TASO: Task-Aligned Sparse Optimization for Parameter-Efficient Model Adaptation
Daiye Miao, Yufang Liu, Jie Wang, Changzhi Sun, Yunke Zhang, Demei Yan, Shaokang Dong, Qi Zhang, Yuanbin Wu
TL;DR
TASO tackles the redundancy inherent in LoRA-based parameter-efficient fine-tuning by identifying task-specific core regions via gradient-based parameter importance, then enforcing a sparse, task-aligned LoRA structure before fine-tuning. It combines row-wise and column-wise pruning with rank-1 LoRA and introduces a sparsity-aware learning-rate scaling to preserve optimization dynamics under structured sparsity, all anchored by a formal importance metric $\mathcal{I}_i(\theta) = \left| \theta_i \cdot \frac{\partial \mathcal{L}}{\partial \theta_i} \right|$. Empirical results on decoder- and encoder-based models show TASO matches or exceeds LoRA performance at substantially reduced trainable parameter counts (e.g., around $2$–$3$ million vs tens of millions), and even affords faster training relative to iterative pruning baselines. The work also connects to lottery-ticket concepts, demonstrating high sparsity with competitive performance and revealing that core regions align with structurally important dimensions, offering a scalable, composable approach to cross-task adaptation.

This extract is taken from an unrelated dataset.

["O104–Zr92"]}, "outcome": "One saddle was found on the path.", "values": [{"quantity": "barrier", "definition": "The energy of the saddle less that of the adsorbed complex. The path itself starts 0.06 eV above the latter, and no barrier between those two was calculated.", "eV": {"r²SCAN+rVV10": 0.99, "HSE06-D3(BJ)": 0.96, "rev-vdW-DF2": 1.03, "RPBE": 1.48, "ωB97M-V": 0.98, "r²SCAN+rVV10 on a finer k-mesh": 0.98, "r²SCAN+rVV10 in VASP": 1.01}, "agreement": "The slab's 4 methods with dispersion span 0.07 eV, or 7% of r²SCAN+rVV10's value.", "zero_point_term_to_add_eV": {"r²SCAN+rVV10": -0.03}}, {"quantity": "saddle's energy from the gas", "definition": "The energy of the saddle less that of the reactants apart. It's negative where the saddle lies below the gas's level.", "eV": {"r²SCAN+rVV10": -0.35, "HSE06-D3(BJ)": -0.52, "rev-vdW-DF2": -0.09, "RPBE": 1.78, "ωB97M-V": -0.48, "r²SCAN+rVV10 on a finer k-mesh": -0.35, "r²SCAN+rVV10 in VASP": -0.34}, "agreement": "The slab's 4 methods with dispersion agree on the sign, and span 0.43 eV, or 123% of r²SCAN+rVV10's value. RPBE, without dispersion, has the opposite sign to r²SCAN+rVV10.", "zero_point_term_to_add_eV": {"r²SCAN+rVV10": -0.04}}, {"quantity": "reverse barrier", "definition": "The energy of the saddle less that of the path's end.", "eV": {"r²SCAN+rVV10": 0.63, "HSE06-D3(BJ)": 0.59, "rev-vdW-DF2": 0.62, "RPBE": 0.71, "ωB97M-V": 0.58, "r²SCAN+rVV10 on a finer k-mesh": 0.63, "r²SCAN+rVV10 in VASP": 0.64}, "agreement": "The slab's 4 methods with dispersion span 0.05 eV, or 8% of r²SCAN+rVV10's value.", "zero_point_term_to_add_eV": {"r²SCAN+rVV10": -0.02}}, {"quantity": "largest rise", "definition": "Each method's own largest rise from one state to a later one, between the reactants and the products, among the states that it calculated. In r²SCAN+rVV10 it's from the adsorbed complex to the saddle.", "eV": {"r²SCAN+rVV10": 0.99, "HSE06-D3(BJ)": 0.96, "rev-vdW-DF2": 1.03, "RPBE": 1.78, "ωB97M-V": 0.98, "r²SCAN+rVV10 on a finer k-mesh": 0.98, "r²SCAN+rVV10 in VASP": 1.01}, "agreement": "The slab's 4 methods with dispersion span 0.07 eV, or 7% of r²SCAN+rVV10's value.", "zero_point_term_to_add_eV": {"r²SCAN+rVV10": -0.03}}, {"quantity": "adsorption energy", "definition": "The energy of the adsorbed complex less that of the reactants apart. It's negative where the gas binds, before it reacts. Only places near the reacting sites were searched.", "eV": {"r²SCAN+rVV10": -1.34, "HSE06-D3(BJ)": -1.48, "rev-vdW-DF2": -1.12, "RPBE": 0.3, "ωB97M-V": -1.46, "r²SCAN+rVV10 on a finer k-mesh": -1.34, "r²SCAN+rVV10 in VASP": -1.34}, "agreement": "The slab's 4 methods with dispersion agree on the sign, and span 0.36 eV, or 27% of r²SCAN+rVV10's value. RPBE, without dispersion, has the opposite sign to r²SCAN+rVV10.", "zero_point_term_to_add_eV": {"r²SCAN+rVV10": 0.0}}, {"quantity": "reaction energy", "definition": "The energy of the path's end less that of the reactants apart. It's negative where the step releases energy. The product is the minimum in which this path ends, and may not be the lowest.", "eV": {"r²SCAN+rVV10": -0.98, "HSE06-D3(BJ)": -1.11, "rev-vdW-DF2": -0.71, "RPBE": 1.07, "ωB97M-V": -1.06, "r²SCAN+rVV10 on a finer k-mesh": -0.99, "r²SCAN+rVV10 in VASP": -0.98}, "agreement": "The slab's 4 methods with dispersion agree on the sign, and span 0.40 eV, or 41% of r²SCAN+rVV10's value. RPBE, without dispersion, has the opposite sign to r²SCAN+rVV10.", "zero_point_term_to_add_eV": {"r²SCAN+rVV10": -0.01}}, {"quantity": "reaction energy to the lowest product found", "definition": "The same equation's energy, to the lowest product of a separate search over sites and conformers, which a learned potential proposed and DFT relaxed. No path to that product was calculated. This case's series take this value. Its route or site: with the molecule's Si brought to an O atom bonded to two Zr, and its N to a Zr atom bonded to six O, across the bond between those. In it Zr97 is bonded to O73, O76, O100, O103, O94, O107 and N123; O107 is bonded to Si109, Zr83 and Zr97; Si109 is bonded to O107, C114, C118 and C110; N123 is bonded to C124, C122, Zr90 and Zr97.", "eV": {"r²SCAN+rVV10": -1.82, "HSE06-D3(BJ)": -2.01, "rev-vdW-DF2": -1.48, "RPBE": 0.31, "ωB97M-V": -1.98, "r²SCAN+rVV10 on a finer k-mesh": -1.82, "r²SCAN+rVV10 in VASP": -1.81}, "agreement": "The slab's 4 methods with dispersion agree on the sign, and span 0.53 eV, or 29% of r²SCAN+rVV10's value. RPBE, without dispersion, has the opposite sign to r²SCAN+rVV10."}], "notes": ["No rate is given, since the barrier or the vibrations that were calculated don't support one."], "states": {"about": "All of these are r²SCAN+rVV10's, unless a key names another method. An atom's number is its place in the cell, and a bonded neighbour is any atom within about 1.3 times the sum of the covalent radii, which at a saddle can be a mere contact. Energies count from the surface before the step, with any arriving gas far away. An imaginary wavenumber is from DFT's curvature along a direction that the optimiser's model gave, so its size is a lower limit. A slab's gap and edges are those of the whole thin slab at its k-points, surface states and underside included, so they aren't the material's own. Where a molecule has no bound empty level, its LUMO is a state of its box. The dipole is the whole cell's, and is positive where its positive end is on top.", "in_order": [{"state": "the surface before the step", "is": "a minimum", "lengths_Å": {"O104–Zr92": 2.08}, "bonded_neighbours_Å": {"Zr92": "O71 2.02, O104 2.08, O85 2.11, O95 2.17, O80 2.24, O102 2.24", "O104": "Zr92 2.08, Zr83 2.12, Zr98 2.27"}, "bader_charges_e": {"Zr92": 2.65, "O104": -1.33}, "gap_eV": {"r²SCAN+rVV10": 4.17, "HSE06-D3(BJ)": 5.26}, "band_edges_from_the_vacuum_eV": {"r²SCAN+rVV10": {"highest_filled": -6.88, "lowest_empty": -2.71}, "HSE06-D3(BJ)": {"highest_filled": -7.57, "lowest_empty": -2.31}}, "dipole_e_Å": 0.0}, {"state": "the arriving gas", "is": "a molecule of SiC₅H₁₅N", "lengths_Å": {"Si109–N123": 1.73}, "bonded_neighbours_Å": {"Si109": "N123 1.73, C114 1.87, C110 1.87, C118 1.88", "N123": "C124 1.45, C122 1.45, Si109 1.73"}, "bader_charges_e": {"Si109": 3.02, "N123": -1.51}, "homo_lumo_gap_eV": {"r²SCAN+rVV10": 4.76, "HSE06-D3(BJ)": 5.13}}, {"state": "the adsorbed complex", "is": "a minimum off the path, the lowest that was found with 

"failed": {"barrier for electrons": "an error in a change of 1.63 eV, against a bar of 0.50 and 1.60 for predicting no change"}}, "known_limit": "Against 12 measured cases on GaN and SiC, ten of this method's conduction edges were within about 0.8 eV, as often high as low. MgO's was about 3 eV too low, and that of an oxide of Al and Ti 1.5 eV too high. So a change in the barrier for electrons between insulators was no better than predicting none.", "caveats": ["By our own rule, a cell is partly crystallised if its cations' strongest Bragg peak is over half a perfect crystal's. Glassy ones have 0.15 to 0.4 of it, and some lie between.", "The hybrid's gaps of these glasses can miss those of real films by about 2 eV either way. Silica's is 9.9 eV against a measured 8.9 (Afanas'ev and Stesmans, 2000), and MgO's barriers on GaN are 2.3 eV for holes and 0.1 for electrons, against a measured 1.2 and 2.8 (Supardan and colleagues, 2019)."], "quench_ps": 13.8, "partly_crystallised": false, "strongest_bragg_peak_of_the_cations": 0.244, "barriers_ev": {"electrons": 0.463, "holes": -0.009}, "r2scan_gap_at_one_k_point_ev": 0.611, "largest_force_left_ev_angstrom": 0.043, "structure_from_learned_potential": {"lattice_angstrom": [[9.228, 5.328, 0.0], [-9.228, 5.328, 0.0], [0.0, 0.0, 49.591]], "sites_fractional": [["Si", 0.9974, 0.4971, 0.5427], ["Si", 0.1582, 0.8313, 0.5575], ["Si", 0.0075, 0.0069, 0.5554], ["Si", 0.1661, 0.3345, 0.5558], ["Si", 0.3351, 0.668, 0.5545], ["Si", 0.3594, 0.1853, 0.5526], ["Si", 0.5009, 0.5061, 0.5438], ["Si", 0.6707, 0.8369, 0.5572], ["Si", 0.4972, 0.9969, 0.5544], ["Si", 0.6365, 0.3197, 0.5532], ["Si", 0.8295, 0.6618, 0.5543], ["Si", 0.8271, 0.1727, 0.5528], ["C", 0.1669, 0.6682, 0.5413], ["C", 0.3314, 0.0003, 0.5423], ["C", 0.1769, 0.1739, 0.5421], ["C", 0.3299, 0.5014, 0.5408], ["C", 0.5, 0.8326, 0.5414], ["C", 0.5011, 0.3436, 0.5346], ["C", 0.6693, 0.6721,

Overall, TASO provides a practical, theory-informed path to extreme parameter-efficient tuning with broad implications for efficient deployment of large language models.
Abstract
LoRA has become one of the most widely used parameter-efficient fine-tuning methods due to its simplicity and effectiveness. However, numerous studies have shown that LoRA often introduces substantial parameter redundancy, which not only increases the number of trainable parameters but also hinders the effectiveness of fine-tuning. Since identifying redundant parameters in LoRA is inherently difficult, how to eliminate them efficiently and accurately remains a challenging problem. In this paper, we propose TASO, a redundancy reduction method that leverages importance information from the pretrained model's weights to mitigate LoRA redundancy. Specifically, we estimate parameter importance on downstream tasks and identify task-specific core regions based on the distribution of importance scores. The location information of these core regions is then used to determine the sparse structure of LoRA modules, enabling redundancy removal before fine-tuning. Our approach significantly reduces the number of trainable parameters required for task adaptation, while providing a novel task-aligned perspective for LoRA redundancy reduction. Experimental results demonstrate that, with a parameter budget comparable to LoRA with rank $r = 1$, TASO consistently outperforms standard LoRA across multiple tasks, achieving strong fine-tuning performance while effectively eliminating redundant parameters.